In light of recent developments, we’ve updated our Prada Marfa Explainer with new information about our conversations with the Texas Department of Transportation, and with some clarification about how and why we maintain the site.

Why is there any maintenance of Prada Marfa? Isn’t it supposed to become a ruin?

When Elmgreen & Dragset erected Prada Marfa in 2005, they, along with the producers Art Production Fund and Ballroom Marfa, proposed that the public art project would exist at the mercy of the elements and visitors. As Art Production Fund’s Yvonne Force Villareal told the New York Times before its opening, “We loved the idea of the piece being born on Oct. 1 and that it will never again be maintained. If someone spray-paints graffiti or a cowboy decides to use it as target practice or maybe a mouse or a muskrat makes a home in it, 50 years from now it will be a ruin that is a reflection of the time it was made.”

The reality of leaving Prada Marfa completely untouched is a complicated and multifaceted issue. The site is far from pristine, as visitors will already know; however, all parties realized that if the structure were allowed to fully decay, it would become both a hazard and an eyesore. With the blessing of Elmgreen & Dragset, the work’s original plan was modified shortly after it was constructed in 2005. Since it is a public installation, Art Production Fund and Ballroom Marfa are required by law to perform a certain level of repairs in the interest of safety. And out of respect to the residents of Valentine, we paint over graffiti and clean up trash at the site as needed. Performing this minimal maintenance remains true to the spirit of Elmgreen & Dragset’s original proposal, and it also allows us to keep the installation accessible to the public.

In addition to our efforts to maintain the site, we organize semi-annual cleanups of the mile-long stretch of US Highway 90 adjacent to Prada Marfa as part of the Texas Department of Transportation’s Adopt-a-Highway program. As we saw in the aftermath of the 2014 site defacement, residents of Valentine also voluntarily removed detritus left behind by visitors in an effort to protect the site.

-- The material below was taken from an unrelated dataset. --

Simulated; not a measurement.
{"formula": "La3ScZn4", "space_group": "P4/mmm", "property": "relaxed structure and formation energy", "method": {"name": "r²SCAN", "program": "our DFT code", "known_error": "On alloys and other crystals with few anions or none in our tests, it missed measured formation enthalpies by 0.05 eV per atom and volumes by 1.5% on average. Its competing phases and elements may have used any of our builds. Put on one zero, their energies agreed within 0.13 meV per atom in nine of ten, but about one magnetic run in fifty ended in another state."}, "notes": ["A learned potential took the relaxation's first steps, and DFT finished it. No distortion of lower symmetry was looked for, except any that an order of spins or orbitals brings, so the crystal may be unstable against one.", "The hull is built from a list of measured and predicted phases of these elements, in the same method. Most of those were relaxed by a learned potential and then loosely by DFT, which in a few left the potential's cell as it was.", "In our tests the cohesive energies of 22 transition metals missed by 0.4 eV per atom on average, and a compound carries its elements' errors in proportion.", "The states at the Fermi level are averaged over about 0.1 eV.", "A label such as La1 counts that element's sites, in the structure's order.", "The formation energy is relative to double hcp La, hcp Sc (ferromagnetic in r²SCAN, unlike the real metal; the moments lower that metal by about 40 meV per Sc atom) and hcp Zn.", "Our list of phases has no other structure of this formula, so none was compared."], "caution": "Some of these results are doubtful; see the notes after them.", "values": {"formation_energy_eV_per_atom": -0.315, "energy_above_hull_meV_per_atom": 33, "cohesive_energy_eV_per_atom": 3.03, "band_gap_eV": 0.0, "states_at_fermi_level_per_eV_per_atom": 1.01, "unenhanced_sommerfeld_coefficient_mJ_per_K2_per_mol_of_atoms": 2.38, "density_g_per_cm3": 6.19, "volume_Å3_per_atom": 24.25, "magnetic_order": "ferromagnetic", "kind_of_order_is_decided_in_this_method": false, "net_moment_μB_per_formula_unit": 0.69, "dimensions_of_bonding": 3, "is_polar": false, "nearest_neighbours_Å": {"Zn–Zn": 2.82, "Sc–Zn": 2.91, "La–Zn": 3.21}, "neighbours": {"La1": "8 Zn at 3.21 Å and 6 La (4 at 3.60 and 2 at 3.96 Å)", "La2": "8 Zn (4 at 3.24 and 4 at 3.31 Å), 1 Sc at 3.52 Å and 5 La (4 at 3.60 and 1 at 3.96 Å)", "Sc": "8 Zn at 2.91 Å, 2 La at 3.52 Å and 4 Sc at 3.60 Å", "Zn1": "8 La (4 at 3.21 and 4 at 3.24 Å)", "Zn2": "1 Zn at 2.82 Å, 4 Sc at 2.91 Å and 4 La at 3.31 Å"}, "lowest_mixture_of_other_formulas": [{"formula": "LaZn", "space_group": "Pm-3m", "share_of_atoms": 0.75, "formation_energy_eV_per_atom": -0.329, "structure_is_from": "the Materials Project"}, {"formula": "ScZn", "space_group": "Pm-3m", "share_of_atoms": 0.25, "formation_energy_eV_per_atom": -0.407, "structure_is_from": "the Materials Project"}], "energy_above_that_mixture_meV_per_atom": 33}, "structure": {"cell": {"a": 3.599, "c": 14.976}, "sites": [["La", "1a", 0, 0, 0], ["La", "2g", 0, 0, 0.2647], ["Sc", "1b", 0, 0, 0.5], ["Zn", "2h", 0.5, 0.5, 0.1311], ["Zn", "2h", 0.5, 0.5, 0.4059]], "relaxed_in": "r²SCAN", "before_relaxation": {"source": "a calculated one from the Alexandria database", "space_group": "P4/mmm", "cell": {"a": 3.634, "c": 14.85}, "sites": [["La", "1a", 0, 0, 0], ["La", "2g", 0, 0, 0.264], ["Sc", "1b", 0, 0, 0.5], ["Zn", "2h", 0.5, 0.5, 0.1305], ["Zn", "2h", 0.5, 0.5, 0.4035]]}}, "repeats": [{"of": "relaxation and ground state", "report": ["VASP relaxed La₃ScZn₄ again in r²SCAN, from our DFT code's structure but with its own starting spins, with VASP's own PAW files and energies of the elements. Our DFT code's values are in brackets.", "It has space group P4/mmm, with a = 3.597 Å (3.599 Å), c = 14.952 Å (14.976 Å), and no atom shifted by more than 0.016 Å within the cell.", "Formation energy: −0.319 eV per atom (−0.315).", "Volume: 24.19 Å³ per atom (24.25).", "Gap: 0.00 eV (0.00).", "Net moment: 0.49 μB per formula unit (0.69).", "Largest site moment: 0.11 μB (0.14).", "Magnetism: undecided, since the lowest states are too close to rank with confidence. One has no moments, and the results here are for another, which is ferromagnetic, with a net moment of 0.49 μB per formula unit (μ₀M = 0.029 T). The moments within atomic spheres, whose radii are about 0.4 of each atom's shortest bond and so grow with it, are La1 −0.05, La2 0.11, Sc 0.07 μB. DFT often gives a metal weak moments that the real one lacks, so these may not be real.", "This is the lowest state found from seven collinear starts. On the structure relaxed from parallel spins, rougher runs with fewer k-points give the states these energies in meV per magnetic atom: parallel, 0; no moments, +1.6. With the full k-points, and relaxed only where that promised a gain, the best other state lies 1.1 meV per magnetic atom higher. The atoms that count as magnetic here are 2/3 of the La and all of the Sc."], "run_times": {"this_calculation": ["The learned potential PET-OMat, finite-difference Hessian to precondition DFT's relaxation (8 atoms): 9 s on 4 vCPUs (AMD EPYC)."]}}], "notes_on_the_results": {"notes": ["The magnetic order is undecided, since the lowest states are too close to rank with confidence. DFT often gives a metal weak moments that the real one lacks, so this one's may not be real."]}, "run_times": {"relaxation_and_ground_state": ["The learned potential PET-MAD, first guess at the structure, which DFT may not use (8 atoms): 20 s on 4 vCPUs (AMD EPYC).", "Our DFT code, r²SCAN single point, 8 runs (8 atoms): from 11 s (256 k-points, light settings) to 81 s (484 k-points, spin-polarised) on 4 vCPUs (AMD EPYC), summing to 4.2 min.", "Our DFT code, r²SCAN single point, 2 runs (16 atoms, 128 k-points, spin-polarised, light settings): 10 to 11 s each on 16 vCPUs (AMD EPYC).", "Our DFT code, r²SCAN relaxation, 2 runs (8 atoms): 19 s (484 k-points, 5 steps) and 56 s (256 k-points, spin-polarised, 9 steps) on 16 vCPUs (AMD EPYC).", "Our DFT code, r²SCAN single point with band energies (8 atoms, 484 k-points, bands at 123 k-points, spin-polarised): 29 s on 16 vCPUs (AMD EPYC).", "Together these used 51 vCPU-minutes."]}}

While we invite commentary, critique, and interaction with the site, the recent aggressive act of vandalism resulted in significant damage and leaves little room for further engagement about its intention.
The large-scale defacement of the structure overwhelms this forum and shuts down dialogue. We do not endorse the defacement of Prada Marfa, as it limits this thoughtful public discourse.

UPDATE 3/17/2014: Is the Texas Department of Transportation (TxDOT) trying to remove Prada Marfa?

As of March 2014 we are currently in productive talks with TxDOT and are close to resolving the issues around Prada Marfa.